Font Size: a A A

Capturing the evasive President: Disaggregating Senate-executive interactions in foreign affairs

Posted on:2009-02-05Degree:Ph.DType:Dissertation
University:University of Illinois at ChicagoCandidate:Smith, Randall DFull Text:PDF
GTID:1449390005952715Subject:Political science
Abstract/Summary:
This work examines whether and to what extent Presidents use executive agreements in lieu of treaties to evade the constitutionally required Senate advice and consent. An analysis of the scholarly treatment of international agreements reveals that prior analyses were based upon biased data. It is further determined that prior analyses neglect qualitative considerations amongst each of these types of international agreements, fundamentally skewing their results.

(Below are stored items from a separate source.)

Q: What does HISS give for a (112̄0)-oriented surface of Mn₂ZnC (R3̄m) (8.4 Å thick film)?
A: The density of states within about 0.2 eV of the Fermi level is 0.239 states/eV per atom, the spin polarisation near the Fermi level is -19.11 % and the largest spin moment on one atom is 3.486 μB.

Q: What does rVV10 give for an atomically thin sheet of Nb₂Mo₂O₁₁ (R3̄m) (1L)?
A: The cleavage energy is 0.49 J/m².

Task: estimate the DFT (r2SCAN) result for a (1 0 1)-oriented surface of Mn₃Fe₄ (I4/mmm) (8.2 Å thick film) (remark: doubtful: the cells may differ in a second way, such as a distortion that only some of them made, so their differences needn't come from the stated change).
Answer: work function 3.80 eV

Q: What does r2SCAN+SOC give for a (0 1 0)-oriented surface of PdGa₃Sn (P2₁/m) (7.8 Å thick film)?
A: The density of states within about 0.2 eV of the Fermi level is 0.262 states/eV per atom.

Q: What does DFT (r2SCAN) give for Mg₂CdHgTe₄ (I4̄)?
A: The shear modulus (Hill average) is 13.72 GPa, the Young's modulus (Hill average) is 36.84 GPa, the elastic constant C11 is 49.59 GPa, the elastic constant C12 is 33.33 GPa, the elastic constant C13 is 33.50 GPa and the elastic constant C33 is 50.52 GPa.

Task: estimate the hybrid DFT (HSE06) result for Cu at the Mo position in La₂MoO₆ (I4₁/acd) (substituted fraction x = 1/4).
Answer: calculated widest gap near the Fermi level 2.598 eV, calculated gap between filled and empty levels 0.716 eV, net spin moment of the cell 1 μB and largest spin moment on one atom 0.902 μB
When La2MoO6 (I41/acd) is measured, the optical gap is 3.65 eV (at an unstated temperature, by reflection spectroscopy, on a powder).

Q: What does SevenNet-0 (machine-learned potential) give for Mo substituting for Fe (next to 7 Fe, 3 Ni and 4 P) in Fe2NiP (P1) (1 in 16)?
A: The substitution energy is 0.12 eV.

Task: estimate the SOGGA11 result for a neutral O monovacancy (site 5 of 5) in Fe₂B₂O₅ (P1̄) (calculated in a cell of 36 atoms).
Answer: density of states within about 0.4 eV of the Fermi level 0.273 states/eV per atom, spin polarisation near the Fermi level -99.67 %, net spin moment of the cell 32 μB and largest spin moment on one atom 3.657 μB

This analysis also reveals that prior analyses of international agreements relied upon insufficient statistical methods.;In order to remedy the deficiencies found in the literature, this work presents the most complete and thorough dataset of international agreements conducted between 1949 and 2004, including a total of 13019 executive agreements and 1063 treaties. Qualitative categorization of this data allows for the isolation of very specific types of executive agreements and treaties in order to analyze the evasive action question. This work expounds upon the prior scholarly literature to provide president-centered, presidency-centered and environment-centered theoretical determinants of presidential decisions to evade. In accordance with a thorough investigation of the data this work tests these theories utilizing difference of means tests, negative binomial regression estimation and rare events logit regression estimation.;This work finds that Congress retains general influence in the conduct of international agreements. The findings also reveal that the statistical evidence contradicts prior scholarly conceptions regarding the impact of divided government upon presidential decisions to conduct executive agreements. Additionally, this work identifies predictors of evasive use of executive agreements, calling into question some of the discipline's long-held thoughts about presidential-congressional relations and the presidency. Finally, this work identifies the Presidents most likely to evade.